EXERCISE PASSAGE:
>>>>

Question

A newborn who weighs 2,500 g or less has a low birth weight. Use the information on the right to find the z-score of a 2,500 g baby. In the United notes, birth weights of newborn babies are approximately normally distributed with a mean of mu = 3,600 grams and a standard deviation of sigma = 500 grams. Z = StartFraction x minus mu Over sigma EndFraction

Answer 1

Answer:

Step-by-step explanation:

-2

ur welcome ;)

Answer 2

Answer:

$Z = -2.2$

Step-by-step explanation:

Problems of normally distributed samples are solved using the z-score formula.

In a set with mean $\mu$ and standard deviation $\sigma$, the zscore of a measure X is given by:

$Z = \frac{X - \mu}{\sigma}$

The Z-score measures how many standard deviations the measure is from the mean. After finding the Z-score, we look at the z-score table and find the p-value associated with this z-score. This p-value is the probability that the value of the measure is smaller than X, that is, the percentile of X. Subtracting 1 by the pvalue, we get the probability that the value of the measure is greater than X.

In this problem, we have that:

$\mu = 3600, \sigma = 500$

Use the information on the right to find the z-score of a 2,500 g baby.

This is Z when X = 2500. So

$Z = \frac{X - \mu}{\sigma}$

$Z = \frac{2500 - 3600}{500}$

$Z = -2.2$

<<<<

PROBLEM REQUIREMENTS:
Using the text on newborn birth weights and z-scores, answer these questions.
1. What standard deviation, in grams, is given for the birth weights?
2. According to Answer 2, what does the Z-score measure?
3. What value of X does Answer 2 put into the formula?

COLLECTED DATA:
>>>>

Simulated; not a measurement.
{"material": "amorphous SiO₂/largely crystalline HfO₂ with an oxide layer of 75% Sr and 25% Sn", "family": "dipole layers between amorphous silica and largely crystalline hafnia", "design": {"dopant": "Sr", "codopant": "Sn", "share": 25}, "added_cations_1e14_per_cm2": {"Sn": 1.81, "Sr": 5.44}, "method": "Learned potentials made this structure. NEP89 quenched the two films, and PET-MAD relaxed them, and then, with every mass set to 25 u, melted the middle of the stack at 5000 K, held it at 3200 K for 4.5 ps, cooled it to 1400 K in 9 ps and then to 100 K, and relaxed it. r²SCAN at 500 eV (PAW, Γ point, dipole correction) then relaxed it for up to 12 steps, towards 0.12 eV/Å. Atoms tagged 0 stayed where the potentials put them, and those tagged 2 moved as one body. The undoped stacks' and crystalline oxides' values were calculated beforehand in the DFT code, with the same PAW files. A threshold shift is the vacuum step of a blank, which is the same stack with a layer of HfO₂, less this stack's.", "check_against_measurements": "This method missed its check: for six elements, differences between mean shifts were 0.32 V off, where 0.25 was allowed and predicting no change gives 0.44. That supports a large change's direction, and not its size. The other quantities are unchecked. No measured shift was compared for Sn. Measured with Sr alone, in other stacks: the most negative of five caps of unknown dose (Kirsch et al., Applied Physics Letters, 2008), whose shifts were 0.25 to 0.6 V in size (Sivasubramani et al., VLSI Symposium 2007).", "limits": "There is no silicon channel, gate metal or fixed charge, and the layer was put at the interface by hand. The potentials have no explicit long-range electrostatics. PET-MAD's energies favour large dipoles more than r²SCAN's do, so it probably exaggerates differences between layers. The slab's free faces can set its gap. The melt's height is fixed by an assumed volume for each oxide, which the added thickness mostly repeats.", "note": "This is one small glass. Its step scatters from glass to glass by 0.6 to 1.2 V, depending on the layer, so only the mean of many is a prediction. A state's shares are as the DFT code divides it among the atoms, and another division would give other shares.", "zero_of_the_shifts": "The blank only adds HfO₂ to HfO₂, which should shift nothing, yet its vacuum step lies 0.26 ± 0.05 V from that of the stack with no layer, for an unknown cause. So the zero of these shifts is unsure by about that much, and those from the blank were mostly more negative than the measured ones.", "threshold_shift_of_all_cells_V": {"mean": -0.89, "standard_error": 0.088, "cells": 121, "mean_from_the_stack_with_no_layer": -0.623}, "r2SCAN": {"vacuum_step_hafnia_less_silica_eV": 0.186, "slab_gap_eV": 3.675, "highest_filled_state_shares": {"Si": 0.0, "O": 0.96, "Hf": 0.03, "Sr": 0.0, "Sn": 0.0}, "lowest_empty_state_shares": {"Si": 0.18, "O": 0.66, "Hf": 0.03, "Sr": 0.08, "Sn": 0.06}, "threshold_shift_V": -2.099, "largest_force_left_eV_per_angstrom": 0.069, "dopants": {"Sn": {"effective_coordination_number": 5.42, "oxygen_bond_angstrom": 2.037, "share_of_its_oxygens_on_Si": 0.4, "share_of_its_oxygens_on_Hf": 0.6}, "Sr": {"effective_coordination_number": 5.51, "oxygen_bond_angstrom": 2.54, "share_of_its_oxygens_on_Si": 0.7, "share_of_its_oxygens_on_Hf": 0.41}}, "Si_O_Si_bridges": 41, "oxygens_on_one_Si": 14, "O_O_bonds": 0}, "structure_from_the_learned_potentials": {"cell_angstrom": [10.5, 10.5, 29.0], "elements": "Si Si O O O O Si Si O Si Si Si O O Si O O O O O Si Si Si O Si Si O O Si Si O Si O O O O O Si Si O O O O O O O O O O O Si O Si O O O Si O O O Si O O O O O O O O Si Si O O O O O O O O Hf Hf O Hf Hf O O Hf O O Hf Hf O O O Hf O O O O O O O Hf O O Hf Hf Hf Hf O O Hf Hf O O O Hf Hf O O O O O O Hf O O Hf Hf O O O O Hf O O Hf O O O Hf O Hf O Sr Sn O Sr Sr O Sr O O O Sr O O Sr O Sn O O", "tags": "010100010111011111010101011000001110111100011011101101011010000110011010122222112222222112211212121211111112222112212221112122121212211111221111111111111111111111", "positions_angstrom": [[0.085, 1.847, 6.258], [1.022, 8.128, 9.296], [5.733, 1.923, 8.92], [9.915, 1.746, 12.679], [9.48, 2.924, 5.626], [9.494, 8.159, 6.198], [8.336, 3.964, 6.253], [0.542, 9.371, 11.969], [6.788, 7.422, 5.968], [3.042, 2.847, 11.463], [7.024, 1.708, 9.942], [6.876, 9.677, 14.397], [6.843, 3.628, 5.679], [3.444, 3.977, 12.559], [2.853, 5.188, 13.538], [7.896, 4.333, 14.848], [2.796, 4.65, 15.092], [9.608, 9.91, 11.379], [8.656, 5.58, 6.149], [4.902, 6.948, 16.376], [0.212, 9.227, 6.549], [10.322, 2.976, 11.724], [4.4, 2.756, 8.525], [9.192, 6.285, 13.784], [8.275, 7.118, 6.63], [8.625, 7.045, 9.746], [1.47, 9.06, 10.596], [4.267, 8.167, 5.186], [3.259, 9.254, 5.937], [3.869, 7.798, 8.305], [1.657, 8.867, 5.825], [5.261, 3.991, 5.94], [7.111, 5.103, 12.529], [8.245, 5.566, 10.246], [0.293, 7.99, 12.74], [4.216, 2.88, 5.315], [1.357, 5.671, 13.108], [0.277, 6.722, 13.731], [4.568, 8.366, 15.685], [3.536, 3.075, 9.86], [1.594, 2.156, 5.709], [10.28, 0.24, 6.062], [2.362, 7.375, 8.733], [4.567, 8.281, 9.669], [5.568, 8.619, 14.378], [8.092, 7.309, 8.25], [8.332, 1.47, 9.044], [3.644, 1.412, 11.837], [7.118, 3.095, 10.782], [3.715, 9.208, 7.507], [6.951, 4.742, 10.898], [7.836, 8.19, 10.629], [5.203, 6.975, 5.865], [9.598, 4.194, 12.512], [8.313, 3.641, 7.834], [7.483, 9.286, 12.899], [8.016, 9.625, 11.424], [0.012, 2.103, 7.859], [10.266, 7.206, 9.742], [4.516, 6.73, 7.305], [3.172, 1.799, 5.986], [5.078, 5.465, 5.24], [3.427, 1.845, 7.597], [1.423, 2.947, 11.487], [9.842, 3.205, 10.163], [3.462, 0.288, 5.429], [4.916, 3.97, 7.552], [4.013, 6.276, 13.459], [6.999, 0.307, 10.822], [9.313, 2.744, 8.727], [8.464, 4.86, 13.444], [0.502, 9.185, 8.167], [6.347, 0.67, 14.464], [4.438, 4.294, 22.001], [1.962, 2.538, 23.759], [4.771, 6.044, 23.812], [10.021, 2.536, 23.813], [1.962, 6.041, 23.759], [2.219, 9.376, 17.998], [2.695, 3.206, 16.459], [3.328, 9.54, 22.286], [7.211, 9.542, 23.757], [5.916, 7.79, 23.387], [0.664, 4.286, 23.388], [4.438, 0.792, 22.002], [1.911, 7.791, 21.8], [0.664, 7.787, 23.387], [0.555, 6.354, 19.581], [8.063, 0.958, 17.914], [0.667, 0.787, 23.388], [8.579, 9.539, 22.285], [9.326, 1.335, 15.641], [5.78, 6.012, 19.804], [9.691, 0.788, 22.001], [4.14, 10.089, 18.42], [7.161, 7.787, 21.8], [0.874, 2.624, 19.869], [1.962, 9.539, 23.759], [2.373, 6.843, 17.708], [7.212, 6.042, 23.76], [5.986, 4.829, 17.597], [3.085, 9.651, 20.251], [7.035, 4.408, 19.375], [6.094, 2.596, 19.418], [8.62, 2.493, 20.156], [2.182, 7.829, 19.566], [1.616, 4.584, 19.425], [3.327, 6.043, 22.286], [5.914, 0.79, 23.388], [4.77, 9.54, 23.812], [7.209, 2.539, 23.757], [6.451, 7.966, 19.776], [9.275, 10.109, 16.812], [10.022, 6.037, 23.81], [1.911, 4.29, 21.802], [4.479, 2.656, 15.91], [8.578, 2.537, 22.287], [8.578, 6.038, 22.285], [4.768, 2.543, 23.814], [8.308, 9.399, 20.206], [4.49, 7.986, 18.914], [7.925, 9.253, 15.556], [9.688, 4.286, 22.002], [8.474, 4.029, 17.968], [3.328, 2.542, 22.285], [7.161, 0.789, 21.801], [3.06, 1.277, 18.592], [5.913, 4.291, 23.389], [9.834, 2.582, 18.452], [7.158, 4.291, 21.803], [8.418, 6.118, 20.197], [1.911, 0.792, 21.801], [9.689, 7.789, 21.998], [9.509, 7.797, 19.495], [10.106, 8.245, 17.53], [0.55, 9.109, 19.959], [7.176, 0.999, 19.705], [3.088, 5.998, 20.133], [4.44, 7.792, 21.999], [10.021, 9.537, 23.812], [1.482, 0.506, 19.605], [0.757, 3.831, 17.643], [4.407, 5.994, 18.222], [7.706, 7.728, 18.309], [5.412, 4.949, 15.04], [1.49, 8.246, 16.45], [0.078, 0.709, 18.166], [3.894, 0.716, 14.304], [7.005, 2.342, 16.174], [0.538, 6.912, 15.302], [3.6, 10.497, 9.898], [3.237, 4.263, 18.217], [3.037, 8.579, 15.185], [5.599, 5.354, 10.425], [8.8, 6.135, 16.548], [1.325, 10.387, 12.923], [0.408, 9.8, 15.578], [5.35, 7.27, 11.782], [1.842, 1.89, 15.165], [0.295, 0.977, 14.348], [4.836, 9.711, 16.597], [5.826, 10.01, 19.54]]}, "structure_after_r2SCAN": {"cell_angstrom": [10.5, 10.5, 29.0], "elements": "Si Si O O O O Si Si O Si Si Si O O Si O O O O O Si Si Si O Si Si O O Si Si O Si O O O O O Si Si O O O O O O O O O O O Si O Si O O O Si O O O Si O O O O O O O O Si Si O O O O O O O O Hf Hf O Hf Hf O O Hf O O Hf Hf O O O Hf O O O O O O O Hf O O Hf Hf Hf Hf O O Hf Hf O O O Hf Hf O O O O O O Hf O O Hf Hf O O O O Hf O O Hf O O O Hf O Hf O Sr Sn O Sr Sr O Sr O O O Sr O O Sr O Sn O O", "tags": "010100010111011111010101011000001110111100011011101101011010000110011010122222112222222112211212121211111112222112212221112122121212211111221111111111111111111111", "positions_angstrom": [[0.085, 1.847, 6.258], [1.049, 8.144, 9.282], [5.733, 1.923, 8.92], [9.912, 1.767, 12.558], [9.48, 2.924, 5.626], [9.494, 8.159, 6.198], [8.336, 3.964, 6.253], [0.634, 9.529, 11.808], [6.788, 7.422, 5.968], [3.09, 2.939, 11.398], [7.032, 1.705, 9.924], [7.041, 9.867, 14.202], [6.843, 3.628, 5.679], [3.492, 4.088, 12.452], [2.92, 5.308, 13.433], [8.017, 4.555, 14.718], [2.92, 4.755, 14.961], [9.729, 9.998, 11.084], [8.656, 5.58, 6.149], [5.067, 7.155, 16.046], [0.212, 9.227, 6.549], [10.369, 3.014, 11.659], [4.4, 2.756, 8.525], [9.269, 6.458, 13.5], [8.275, 7.118, 6.63], [8.677, 7.043, 9.725], [1.583, 9.114, 10.498], [4.267, 8.167, 5.186], [3.259, 9.254, 5.937], [3.869, 7.798, 8.305], [1.657, 8.867, 5.825], [5.261, 3.991, 5.94], [7.165, 5.159, 12.411], [8.31, 5.551, 10.18], [0.385, 8.18, 12.617], [4.216, 2.88, 5.315], [1.435, 5.805, 12.945], [0.36, 6.869, 13.542], [4.689, 8.537, 15.323], [3.512, 3.171, 9.794], [1.594, 2.156, 5.709], [10.28, 0.24, 6.062], [2.362, 7.375, 8.733], [4.601, 8.283, 9.641], [5.718, 8.814, 14.038], [8.092, 7.309, 8.25], [8.34, 1.47, 9.024], [3.783, 1.534, 11.732], [7.158, 3.093, 10.753], [3.715, 9.208, 7.507], [6.993, 4.742, 10.801], [7.915, 8.195, 10.615], [5.203, 6.975, 5.865], [9.69, 4.247, 12.452], [8.313, 3.641, 7.834], [7.847, 9.435, 12.839], [8.158, 9.679, 11.305], [0.012, 2.103, 7.859], [10.312, 7.206, 9.734], [4.516, 6.73, 7.305], [3.172, 1.799, 5.986], [5.078, 5.465, 5.24], [3.427, 1.845, 7.597], [1.47, 2.964, 11.464], [9.881, 3.25, 10.115], [3.462, 0.288, 5.429], [4.916, 3.97, 7.552], [4.075, 6.4, 13.292], [7.023, 0.279, 10.753], [9.313, 2.744, 8.727], [8.556, 5.006, 13.292], [0.502, 9.185, 8.167], [6.535, 0.867, 14.172], [4.699, 4.615, 21.647], [2.223, 2.86, 23.404], [5.032, 6.365, 23.458], [10.281, 2.857, 23.459], [2.223, 6.362, 23.405], [2.41, 9.611, 17.64], [2.909, 3.254, 16.377], [3.589, 9.862, 21.931], [7.472, 9.863, 23.403], [6.177, 8.111, 23.033], [0.925, 4.607, 23.034], [4.699, 1.113, 21.647], [2.171, 8.112, 21.446], [0.924, 8.108, 23.033], [0.794, 6.678, 19.308], [8.222, 1.232, 17.622], [0.927, 1.108, 23.034], [8.84, 9.86, 21.931], [9.516, 1.541, 15.45], [6.016, 6.344, 19.491], [9.951, 1.109, 21.646], [4.311, 10.366, 18.02], [7.422, 8.108, 21.446], [1.092, 2.889, 19.549], [2.223, 9.86, 23.404], [2.563, 7.062, 17.41], [7.473, 6.363, 23.406], [6.21, 5.127, 17.303], [3.315, 10.013, 19.87], [7.271, 4.721, 19.08], [6.276, 2.937, 19.146], [8.831, 2.804, 19.817], [2.398, 8.13, 19.242], [1.828, 4.899, 19.12], [3.588, 6.364, 21.932], [6.174, 1.111, 23.034], [5.031, 9.861, 23.458], [7.469, 2.86, 23.403], [6.623, 8.316, 19.452], [9.412, 10.325, 16.615], [10.282, 6.358, 23.456], [2.172, 4.611, 21.448], [4.69, 2.805, 15.701], [8.838, 2.858, 21.932], [8.839, 6.359, 21.931], [5.029, 2.864, 23.459], [8.525, 9.728, 19.859], [4.681, 8.295, 18.558], [7.99, 9.457, 15.44], [9.949, 4.607, 21.647], [8.689, 4.32, 17.664], [3.589, 2.863, 21.931], [7.421, 1.11, 21.447], [3.168, 1.581, 18.04], [6.174, 4.612, 23.035], [10.038, 2.866, 18.126], [7.419, 4.612, 21.448], [8.676, 6.388, 19.846], [2.172, 1.113, 21.446], [9.95, 8.11, 21.644], [9.722, 8.09, 19.218], [10.297, 8.485, 17.276], [0.777, 9.427, 19.654], [7.34, 1.333, 19.392], [3.331, 6.312, 19.801], [4.7, 8.113, 21.645], [10.281, 9.858, 23.458], [1.667, 0.803, 19.281], [0.991, 4.088, 17.362], [4.618, 6.265, 17.934], [7.887, 8.059, 18.018], [5.503, 5.069, 14.832], [1.636, 8.418, 16.157], [0.232, 0.962, 17.888], [4.099, 0.932, 14.119], [7.209, 2.535, 15.872], [0.6, 7.055, 15.111], [3.678, 10.502, 9.923], [3.477, 4.508, 17.989], [3.153, 8.737, 14.838], [5.653, 5.338, 10.289], [8.814, 6.443, 16.303], [1.448, 10.583, 12.674], [0.501, 9.942, 15.304], [5.468, 7.292, 11.66], [2.023, 2.028, 14.982], [0.477, 1.129, 14.17], [4.965, 9.903, 16.206], [6.001, 10.355, 19.137]]}, "run_times": ["melt and quench of 2 cells with the learned potential PET-MAD, 64 runs (162 atoms): 2,131 to 4,715 s each on 4 vCPUs (AMD EPYC, Intel Xeon).", "r²SCAN relaxation, 127 runs (162 atoms): 116 to 2,075 s each on 16 vCPUs (AMD EPYC, Intel Xeon).", "HSE06 single point, 3 runs (162 atoms): 518 to 958 s each on 16 vCPUs (AMD EPYC)."]}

<<<<

SOLUTION:
1. 500 grams
2. How many standard deviations the measure is from the mean
3. 2500